A measure of just how revolutionary this music is would be a comparison with a late Beethoven piano sonata from a mere decade before. Instead of a unified structure comprising a few, three or four, movements with a very clear tonal structure, there is instead a myriad of short 'characteristic' pieces, each with its own mood and structure.


vp said...

Surely a fairer comparison would be with Beethoven's Bagatelles. Compared with apples, oranges will always appear "revolutionary".

Bryan Townsend said...

Now that is a very pertinent observation!
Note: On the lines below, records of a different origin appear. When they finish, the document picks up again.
Estimates, from a fitted model

Columns: ML-estimated thermal conductivity [W/(m K)]; ML-estimated average volume per atom [Å³ per atom]; ML-estimated hardness [GPa]; ML-estimated shear modulus [GPa]; ML-estimated Debye temperature Θ_D [kelvins]
Al2MnNd2O7, 2.75 11.75 9 80 507
LiAsWO6 [P21/c, No. 14], 3.76 11.45 5.4 51 419
Mg2Si0.3Ge0.7O4, 5.2 10.39 10 80 670
Zr12H2O25, 3.14 11.41 12 90 566
SnNiNb, 6.7 17.20 5.5 64 322
CoOCl [Pmmn, No. 59], 6.7 15.67 4.3 23 281
CdAgS2, 1.40 22.3 0.9 15 197
Cs2LiMnF7, 1.04 16.67 2.0 12 221
InEu3Sb3, 1.06 32.8 2.4 23 184
Ca0.85Nd0.15Rh2Si2, 28.3 16.65 8 79 410
CsCuS2, 1.07 28.9 1.1 9 165
BiMgSeCl2, 0.87 25.2 1.1 17 204
PbC, 33.5 18.47 5.1 52 251
Mo1.1W0.9Se4, 24.6 20.2 3.9 36 245
BaHfSe4Ag2, 0.471 26.9 1.5 14 151
BiAg4SbTe2Se3, 0.226 26.1 1.0 13 145
SnNi2S4, 2.98 17.48 3.7 35 323
Lu4Si3O12, 6.0 12.51 10 70 454
filled skutterudite Fe4SrP12, 8.9 14.19 11 110 652
NiSb3, 21.3 23.1 4.2 40 239
SnCo4I3F9, 1.22 18.89 2.4 15 212
CeOSbTe2, 0.73 26.3 2.0 21 179
GaNiS, 10.9 15.18 4.5 48 362
Al2BaGeO6, 2.88 13.06 10 58 495
C11H10SI, 2.44 11.90 1.5 4.0 213
Tb0.4Sm1.6Zr2O7, 1.61 13.53 12 90 508
V2SiO7 [P63], 4.14 13.66 7.1 38 483
Ag0.53Fe0.54Cr2.05S3.94Se0.06, 2.05 18.02 3.7 35 336
YCoSb, 2.45 20.2 5.9 52 306
BrF8Ru, 1.24 15.36 1.6 8.0 184
Ru3I10, 1.13 34.1 1.4 9 125
CoZr2As, 12.6 17.58 8 75 368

Task: estimate the ML-r2SCAN result for the (10-10) surface of Ce2FeAl3 (space group P63/mmc).
Answer: surface energy 1.20 J/m2

Q: What does ML-r2SCAN+rVV10 give for the (011) surface of CsDyV4Te3 (space group P-1)?
A: The surface energy is 0.41 J/m2.

Task: estimate the ML-r2SCAN result for the (20-1) surface of C5H12N2S (space group C2/c).
Answer: surface energy 0.08 J/m2

Task: estimate the ML-r2SCAN+rVV10 result for the (110) surface of GaInS3 (space group C2/m).
Answer: surface energy 0.42 J/m2

Task: estimate the ML-r2SCAN result for the (01-18) surface of TaNaO3 (space group R3c).
Answer: surface energy 1.26 J/m2

Task: estimate the ML-r2SCAN+U+rVV10 result for the (112) surface of SrSO4 (space group I41/a).
Answer: surface energy 0.67 J/m2

Q: What does ML-r2SCAN give for the (10-14) surface of ScNaSe2 (space group R-3m)?
A: The surface energy is 0.40 J/m2.

Task: estimate the ML-r2SCAN result for the (001) surface of AlNi8 (space group I4/mmm).
Answer: surface energy 2.53 J/m2

Q: What does ML-r2SCAN give for the (001) surface of YLi5S4 (space group P2/m)?
A: The surface energy is 0.40 J/m2.

Task: estimate the ML-r2SCAN result for the (01-15) surface of Cu3Te3S8 (space group R-3m).
Answer: surface energy 0.18 J/m2

Q: What does ML-r2SCAN give for the (11-24) surface of IrTc2N (space group P-6m2)?
A: The surface energy is 2.81 J/m2.

Q: What does ML-r2SCAN give for the (100) surface of Ca3Ir4P4 (space group Immm)?
A: The surface energy is 1.15 J/m2.

Q: What does ML-r2SCAN give for the (101) surface of Mn2SrAs2 (space group I4/mmm)?
A: The surface energy is 0.84 J/m2.

Task: estimate the ML-r2SCAN result for the (011) surface of PbHfSe4 (space group Imm2).
Answer: surface energy 0.19 J/m2

Q: What does ML-r2SCAN give for the (110) surface of Ga2FeSc5 (space group Pbam)?
A: The surface energy is 1.35 J/m2.

Task: estimate the ML-r2SCAN+U result for the (10-4) surface of FeSrF5 (space group P21/c).
Answer: surface energy 0.46 J/m2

# Neural-network predictions for real and hypothetical materials

## CaY₂Se₂S₂ (space group P2/m)
ML-r²SCAN results
static relative permittivity: 13.0

## 38.9Ta₂O₅–61.1TiO₂ glass (mol%)
ML-r2SCAN+rVV10 results
remark: a learned potential made the glass
density ρ: 6.27 g/cm³

## tetragonal La₂Pd₂O₅(110) deposited on orthorhombic SrSi₆N₈(010)
ML-r2SCAN+rVV10 with HSE06 band edges results
VBO (La₂Pd₂O₅ relative to SrSi₆N₈): -0.22 eV

## rhombohedral Ba₂BiSbO₆, substitutional potassium impurity at the barium site, in the growth that favours it most
ML-r2SCAN with HSE06 band edges results
remark: further charges may be stable
defect formation enthalpy with the Fermi energy at midgap: -0.65 eV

Q: What does ML-DFT (r2SCAN) give for a stack with a mixed oxide of thorium (75%) and niobium (25%) between amorphous SiO2 and amorphous HfO2 (remark: a learned potential made the glass; this method failed a lab check; the HfO2 is largely crystalline)?
A: The threshold shift is -0.289 V.

Task: estimate the ML-DFT (r2SCAN) result for a stack with a mixed oxide of aluminum (75%) and thulium (25%) between amorphous SiO2 and amorphous HfO2 (remark: a learned potential made the glass; this method failed a lab check; the HfO2 is largely crystalline).
Answer: threshold shift 0.025 V

Task: estimate the ML-DFT (r2SCAN) result for amorphous SiO2/HfO2 with an oxide layer of 50% Sn and 50% Ti (remark: a learned potential made the glass; this method failed a lab check; the HfO2 is largely crystalline).
Answer: threshold shift -0.115 V

Q: What does ML-DFT (r2SCAN) give for amorphous SiO2/HfO2 with an oxide layer of 75% Zr and 25% Yb (remark: a learned potential made the glass; this method failed a lab check; the HfO2 is largely crystalline)?
A: The threshold shift is -0.101 V.

Q: What does ML-DFT (r2SCAN) give for a stack with a mixed oxide of ytterbium (75%) and boron (25%) between amorphous SiO2 and amorphous HfO2 (remark: a learned potential made the glass; this method failed a lab check; the HfO2 is largely crystalline)?
A: The threshold shift is -0.228 V.

Task: estimate the ML-DFT (r2SCAN) result for an amorphous SiO2/HfO2 stack with an oxide layer whose cations are 50% indium and 50% niobium at a combined areal density of 10.9×10¹⁴ cm⁻² (remark: a learned potential made the glass; this method failed a lab check; the HfO2 is largely crystalline).
Answer: threshold shift -0.139 V

Q: What does ML-DFT (r2SCAN) give for a stack with a mixed oxide of scandium (75%) and vanadium (25%) between amorphous SiO2 and amorphous HfO2 (remark: a learned potential made the glass; this method failed a lab check; the HfO2 is largely crystalline)?
A: The threshold shift is -0.151 V.

Task: estimate the ML-DFT (r2SCAN) result for a stack with a mixed oxide of scandium (75%) and thallium (25%) between amorphous SiO2 and amorphous HfO2 (remark: a learned potential made the glass; this method failed a lab check; the HfO2 is largely crystalline).
Answer: threshold shift -0.397 V

Q: What does ML-DFT (r2SCAN) give for amorphous SiO2/HfO2 with an oxide layer of 75% V and 25% Mo (remark: a learned potential made the glass; this method failed a lab check; the HfO2 is largely crystalline)?
A: The threshold shift is -0.239 V.

Task: estimate the ML-DFT (r2SCAN) result for a-SiO2/BeO_x/a-HfO2 (3.6×10¹⁴ Be atoms/cm² in the interlayer) (remark: a learned potential made the glass; this method failed a lab check; the HfO2 is largely crystalline).
Answer: threshold shift 0.054 V

Q: What does ML-DFT (r2SCAN) give for an amorphous SiO2/HfO2 stack with an oxide layer whose cations are 50% tin and 50% lutetium at a combined areal density of 3.6×10¹⁴ cm⁻² (remark: a learned potential made the glass; this method failed a lab check; the HfO2 is largely crystalline)?
A: The threshold shift is -0.130 V.

Task: estimate the ML-DFT (r2SCAN) result for a stack with a mixed oxide of gallium (50%) and thallium (50%) between amorphous SiO2 and amorphous HfO2 (remark: a learned potential made the glass; this method failed a lab check; the HfO2 is largely crystalline).
Answer: threshold shift -0.747 V

Q: What does ML-DFT (r2SCAN) give for a-SiO2/ScO_x/a-HfO2 (10.9×10¹⁴ Sc atoms/cm² in the interlayer) (remark: a learned potential made the glass; this method failed a lab check; the HfO2 is largely crystalline)?
A: The threshold shift is -0.118 V.

Q: What does ML-DFT (r2SCAN) give for a stack with a mixed oxide of aluminum (75%) and lithium (25%) between amorphous SiO2 and amorphous HfO2 (remark: a learned potential made the glass; this method failed a lab check; the HfO2 is largely crystalline)?
A: The threshold shift is -0.293 V.

Task: estimate the ML-DFT (r2SCAN) result for an amorphous SiO2/HfO2 stack with an oxide layer whose cations are 50% tantalum and 50% phosphorus at a combined areal density of 3.6×10¹⁴ cm⁻² (remark: a learned potential made the glass; this method failed a lab check; the HfO2 is largely crystalline).
Answer: threshold shift -0.409 V

Q: What does ML-DFT (r2SCAN) give for a stack with a mixed oxide of radium (50%) and scandium (50%) between amorphous SiO2 and amorphous HfO2 (remark: a learned potential made the glass; this method failed a lab check; the HfO2 is largely crystalline)?
A: The threshold shift is -0.701 V.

Beethoven's Bagatelles are very similar in terms of being a collection of short pieces and perhaps the Schumann work descends from them. The differences are also manifest: the Beethoven op 126 only has six movements, the Schumann eighteen. The keys of the Beethoven movements fall by major thirds, the Schumann is structured differently and so on. But I take your point gladly! I guess the revolutionary aspect has more to do with the imaginary personas which I can't see Beethoven doing.